Andy Burbanks Share this page
September 1999


There are any number of sites on the World Wide Web dedicated to galleries of computer-generated fractal images. Pictures based on Lyapunov Exponent fractals, such as the one pictured above, are some of the most striking and unusual.

Like most fractal images, Lyapunov Exponent fractals are produced by iterating functions and observing the chaotic behaviour that may result.

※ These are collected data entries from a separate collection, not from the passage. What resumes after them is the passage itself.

Computed values

Formula	Symmetry	System	measured	Method	Remark	Result
MoRu	P6̄m2	-	-	r²SCAN	doubtful: it includes the strain energy of another functional's geometry	formation energy per atom 0.11 eV atom⁻¹
t-zirconium(IV) oxide	-	+1.6% strain along [100], no Poisson relaxation	unstrained ZrO2 (tetragonal, P42/nmc): static permittivity 26 (ceramic, 298 K, at 100 kHz)	PBEsol	-	low-frequency dielectric constant 82.1
In₅GaN₆	P31m	-	-	rev-vdW-DF2	-	volume per atom 15.0 Å³ per atom
Ta₃SnTe₆	P6₃/mcm	-	-	WC	doubtful: it includes the strain energy of another functional's geometry	formation energy per atom -0.29 eV atom⁻¹
gamma-gallium monoselenide	-	under biaxial strain of +1% in the (0001) plane	unstrained GaSe (R3m): band gap 2.0 eV	HSE06@PBE	-	calculated energy gap 1.41 eV
O3-NaCoO2	R-3m	-4.5% uniaxial strain along [0001]	-	GLLB-SC	-	calculated Eg^dir 2.544 eV
NiWSi4	F222	-	-	LDA	doubtful: it includes the strain energy of another functional's geometry	formation energy per atom -0.05 eV atom⁻¹
Li₄AgBr₅	R3̄m	-	-	PET-MAD-S 1.6 (machine-learned potential)	-	stiffness matrix element C44 17.28 GPa; Voigt-Reuss-Hill Poisson ratio ν_VRH 0.262; speed of sound (longitudinal, polycrystalline) 3.600 km s⁻¹; polycrystalline shear wave velocity 2.045 km s⁻¹; ΘD (elastic) 244.2 K
ordered Hf₁.₅Zr₀.₅CN	I4/mmm	under biaxial strain of -0.75% in the (001) plane	-	r²SCAN	-	a 4.559 Å; unit-cell edge length c 9.205 Å; volumetric mass density 11.78 g/cc; average nearest-neighbor distance 2.278 Å; minimum first-shell distance around C 2.277 Å; longest center-to-vertex distance in the C coordination polyhedron 2.326 Å
WZrS₂Se₂	Pm	-	-	r²SCAN+D3(BJ)	-	mean distance between the zirconium site and the 6 closest atoms 2.613 Å
Ba₂BiNbO₆	P4/mmm	-	-	PBE	-	volume per atom 16.3 Å³ per atom
MgF₂ (magnesium difluoride)	Pa3̄	-	MgF2 (P42/mnm): band gap 12.2 eV	revPBE+D3(BJ)	-	calculated Eg^dir 6.779 eV
CoPtCu	P3m1	-	-	r²SCAN	not the ground state	near-Fermi-level density of states (DOS, window half-width ≈ 0.4 eV) 0.725 states/eV per atom; largest atomic spin magnetic moment 2.089 Bohr magnetons
K₃Ta₂NbO₉	P4/mmm	shear strain of +2.25% between the [100] and [001] directions	-	r²SCAN	-	E(ε) − E(0) 2.119 meV atom⁻¹; stress in shear 2.375 GPa
Cu₃In₅Sn₃Sb	Amm2	-	-	revPBE+D3(BJ)	-	near-Fermi-level density of states (DOS, window half-width ≈ 0.4 eV) 0.403 states/eV per atom
half-Heusler MnNiSb	F4̄3m	-	volume 17.35 Å³/atom (diffraction)	PBE	-	volume per atom 17.2 Å³ per atom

r2SCAN with independent particles and HSE06's gap gives Rb2Mg2SbAs (P4mm) (gap: HSE06, wavelength: 589, thickness: 500) a polarization-dependent absorption edge shift of 0.49 eV, an optical absorption coefficient α at 589 nm of 2.55 per μm, a photovoltaic efficiency limit for an absorber thickness of 500 nm of 24.6 % and an electronic contribution to the relative permittivity at the independent-particle level of 6.82.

Q: What does an independent-particle absorption spectrum (r2SCAN, shifted to G0W0's gap) give for MgCd4Se5 (space group I-4)?
A: The theoretical maximum solar cell efficiency for a film 30 nm thick is 4.68 %, the calculated optical absorption edge minus bandgap is 0.02 eV, the refractive-index anisotropy at 589 nm is 0.002 and the RI at 589 nm is 2.54.

Q: What does an independent-particle absorption spectrum (r2SCAN+rVV10, shifted to HSE06's gap) give for cadmium silicon diphosphide chalcopyrite?
A: The theoretical maximum solar cell efficiency for a film 30 nm thick is 1.92 %, the calculated optical absorption edge minus bandgap is 0.73 eV, the refractive-index anisotropy at 589 nm is 0.031 and the RI at 589 nm is 3.36.
Experiment gives it a size of the birefringence of 0.05 (chalcopyrite, single crystal, approximate) and a refractive index of 3.414 (at 632.8 nm, in the basal plane, 300 K).

Task: estimate the an independent-particle absorption spectrum (r2SCAN+rVV10, shifted to HSE06's gap) result for InAlN$_{2}$ (indium aluminum nitride) (space group Pmc2$_{1}$).
Answer: theoretical maximum solar cell efficiency for a film 30 nm thick 2.26 %, calculated optical absorption edge minus bandgap 0.07 eV, refractive-index anisotropy at 589 nm 0.050 and RI at 589 nm 2.37

Task: estimate the an independent-particle absorption spectrum (r2SCAN+rVV10, shifted to HSE06's gap) result for CsSb2S4 (space group P-1).
Answer: theoretical maximum solar cell efficiency for a film 30 nm thick 4.8 %, calculated optical absorption edge minus bandgap 0.51 eV, refractive-index anisotropy at 589 nm 0.532 and RI at 589 nm 3.03

Q: What does an independent-particle absorption spectrum (r2SCAN+rVV10, shifted to HSE06's gap) give for Li2BaTe2 (space group I4/mmm)?
A: The theoretical maximum solar cell efficiency for a film 30 nm thick is 3.12 %, the calculated optical absorption edge minus bandgap is 0.36 eV, the refractive-index anisotropy at 589 nm is 0.059 and the RI at 589 nm is 2.66.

r²SCAN gives HfTe2 (Fd-3m) an average volume per atom of 32 A^3/atom.
r²SCAN gives RhSi2O(PO4)3 (P321) an average volume per atom of 13 A^3/atom.
In experiments on PbO (P4/nmm), the volume is 19.65 Å³/atom (30 K, diffraction). HSE06+D3 predicts that α-PbO (P4/nmm) has an average volume per atom of 19 A^3/atom.
r²SCAN+rVV10 gives AgPbBr3 (Cmcm) an average volume per atom of 28 A^3/atom.
r²SCAN predicts that Gd2Sn2O7 (Fd-3m) has an average volume per atom of 13 A^3/atom.
r²SCAN+rVV10 predicts that SnGe7 (P-43m) has an average volume per atom of 24 A^3/atom.
Experimentally, Co (Fm-3m) has a volume of 11.13 Å³/atom (291 K, diffraction). r²SCAN predicts that Co (Im-3m) has an average volume per atom of 11 A^3/atom.
r²SCAN gives HfTaB4 (P6/mmm) an average volume per atom of 9 A^3/atom.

{"formula": "scheelite scandium vanadate", "case": "+0.75% (001) biaxial strain", "xc": "r2SCAN+D3(BJ)", "remark": "without LO-TO splitting", "highest Γ-point phonon frequency [cm⁻¹]": 836, "measured": "unstrained ScVO4 (I41/a): highest zone-centre phonon 826.1 cm⁻¹ (powder, Raman)"}
{"formula": "thortveitite-type indium germanate", "sg": "C2/m, #12", "case": "(001) biaxial strain, ε∥ = +1.5%, ε⊥ = 0", "xc": "PBEsol", "remark": "without LO-TO splitting", "highest Γ-point phonon frequency [cm⁻¹]": 956}
{"formula": "zinc oxide", "sg": "I4/m, #87", "xc": "PBEsol", "remark": "without LO-TO splitting", "highest Γ-point phonon frequency [cm⁻¹]": 636, "measured": "ZnO (P63mc): highest zone-centre phonon 551.7 cm⁻¹ (single crystal, 10 K, inelastic neutron scattering)"}
{"formula": "Mg₂ZrN₂ (magnesium zirconium nitride)", "sg": "P-3m1, #164", "case": "-2% axial strain in the [0001] direction", "xc": "HSE06", "remark": "without LO-TO splitting", "highest Γ-point phonon frequency [cm⁻¹]": 527}
{"formula": "Sc-Zr-W compound ScZrW₄", "sg": "F-43m, #216", "case": "-2.25% (111) biaxial strain", "xc": "r2SCAN", "remark": "without LO-TO splitting", "highest Γ-point phonon frequency [cm⁻¹]": 268}
{"formula": "SiCl₃", "sg": "R-3, #148", "case": "at a pressure of 4 GPa", "xc": "PET-OMAD-S+D3(BJ) (machine-learned potential)", "remark": "without LO-TO splitting", "highest Γ-point phonon frequency [cm⁻¹]": 644}
{"formula": "ordered Cd₀.₅Zn₀.₅S", "sg": "R3m, #160", "case": "uniaxial [0001] strain of -2.4%, laterally clamped", "xc": "PBEsol", "remark": "without LO-TO splitting", "highest Γ-point phonon frequency [cm⁻¹]": 339}
{"formula": "Al₃PAsSb", "sg": "P3m1, #156", "xc": "PBEsol", "remark": "without LO-TO splitting", "highest Γ-point phonon frequency [cm⁻¹]": 433}
{"formula": "CaCuPtSi2", "sg": "I-4m2", "xc": "PET-OMAD-S (machine-learned potential)", "remark": "without LO-TO splitting", "highest Γ-point phonon frequency [cm⁻¹]": 409}
{"formula": "Y2OSeF2", "sg": "R-3m", "xc": "HSE06", "remark": "without LO-TO splitting", "highest Γ-point phonon frequency [cm⁻¹]": 560}
{"formula": "Sn₃Si₅GeC₃", "sg": "Cm, #8", "case": "(001) biaxial strain, ε∥ = +3%, ε⊥ = 0", "xc": "PET-OMAD-S (machine-learned potential)", "remark": "without LO-TO splitting", "highest Γ-point phonon frequency [cm⁻¹]": 690}
{"formula": "CrB-type calcium monosilicide", "case": "-1% axial strain in the [100] direction", "xc": "r2SCAN", "remark": "without LO-TO splitting", "highest Γ-point phonon frequency [cm⁻¹]": 378, "measured": "CaSi (Cmcm): highest zone-centre phonon 355.9 cm⁻¹ (film, micro-Raman at room temperature)"}
{"formula": "NaAlSbH", "sg": "P6₃mc, #186", "xc": "r2SCAN", "remark": "without LO-TO splitting", "highest Γ-point phonon frequency [cm⁻¹]": 1680}
{"formula": "CsRbTl₂Hg₂S₄", "sg": "P2, #3", "case": "+1% (001) biaxial strain", "xc": "r2SCAN", "remark": "without LO-TO splitting", "highest Γ-point phonon frequency [cm⁻¹]": 353}
{"formula": "Pd-Hf compound Pd₅Hf", "sg": "Cmmm, #65", "case": "keeping the Pd₅Zn lattice", "xc": "SevenNet-l3i5 (machine-learned potential)", "remark": "without LO-TO splitting", "highest Γ-point phonon frequency [cm⁻¹]": 216}
{"formula": "RbTlPdF₃Br", "sg": "Pm, #6", "case": "+1% (001) biaxial strain", "xc": "PBEsol", "remark": "without LO-TO splitting", "highest Γ-point phonon frequency [cm⁻¹]": 504}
First-principles data

Compound & Space group & Case & Theory & Remark & A_iso(¹¹⁵In) [MHz] & Anisotropic ¹¹⁵In hyperfine interaction constant b (A∥ = a + 2b) [MHz] \\
\hline
bixbyite In₂O₃ & - & scandium atom occupying an indium lattice site, charge +1, spin 1/2, on the In site with 6 O at a mean 2.19 Å, about C1 symmetry, nucleus: In with 5 O at 2.08 to 2.19 Å, 2.52 Å from the atom with the most spin & HSE06 & the isotropic part lacks core polarization & -251 & -3.57 \\
InGaZnO₄ & P2/m & zinc-on-gallium antisite, Ga and Zn ordered in rows, charge +1, spin 1, about Cs symmetry, nucleus: In with 6 O at 2.16 to 2.23 Å, 4.68 Å from the atom with the most spin & HSE06 & the isotropic part lacks core polarization & -10.8 & 0.23 \\
InP & - & indium vacancy, charge 0, spin 1/2, about Cs symmetry, nucleus: In with 3 P at 2.59 to 2.60 Å, with the most spin & HSE06 & a lower, rearranged state exists; the state is in doubt; the isotropic part lacks core polarization & 3818 & 90.3 \\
Computed values

DFT (PBE) run on Nb6PtPd intermetallic (P4/mmm, #123) finished: density = 10.30 g/cm³, mean distance to the nearest neighbour = 2.826 Å, lattice constant a = 4.495 Å, lattice constant c = 6.852 Å, mean distance from the Nb site to its 14 nearest neighbours = 3.012 Å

In this article, we'll be exploring what Lyapunov exponents are, how you iterate functions, what "chaos" really is, and how you go about turning simple maths into marvellous images. There's also a companion article, Computing the Mandelbrot set by Andrew Williams, which looks at the technical details involved in writing a program to compute the Mandelbrot set.


What is iteration?

Even simple equations can produce complex behaviour when there is feedback in the system. For example, take a simple function like
  \[  f\left(x\right) = 4x\left(1-x\right)  \]    
The graph of this function is just an upside-down parabola passing through the $(x,y)$ pairs $(0,0),\, (1/2,1),\, (1,0)$, as shown in the following figure:
Graph of the function f

Graph of the function f


The number $4$ in the definition of the function is there so that the graph of the function fits neatly into the unit box; in other words, if we apply the function to any number in the unit interval $0\le x\le 1$, then we get another number in the unit interval.

Now, pick a real number $x\left[0\right]$ between 0 and 1 (the "initial condition" or "initial point") and apply the function $f$ to this $x$ to get

  \[  x\left[1\right] = f\left(x\left[0\right]\right) = 4x\left[0\right]\left(1-x\left[0\right]\right)  \]    

For example, suppose we choose $x[0]=0.3$; then we get

  \[  x\left[1\right] = f\left(x\left[0\right]\right) = 4(0.3)\left(1-0.3\right) = 0.84.  \]    

Now apply "feedback" to $x\left[1\right]$ by applying the function again to get

  \[  x\left[2\right] = f\left(x\left[1\right]\right) = f\left(f\left(x\left[0\right]\right)\right)  \]    

and keep repeating this process to get

  \[  x\left[3\right] = f\left(x\left[2\right]\right) = f\left(f\left(f\left(x\left[0\right]\right)\right)\right);  \]    
  \[  x\left[4\right] = f\left(x\left[3\right]\right) = f\left(f\left(f\left(f\left(x\left[0\right]\right)\right)\right)\right),  \]    

and so on.

So, for each number $n=0,1,2$,..., we put

  \[  x\left[n+1\right] = f\left(x\left[n\right]\right).  \]    

This process is called "iterating" the function $f$ with the initial condition (or "initial point") $x\left[0\right]$. The sequence of numbers

  \[  x\left[0\right],\, x\left[1\right],\, x\left[2\right],\, x\left[3\right],...  \]    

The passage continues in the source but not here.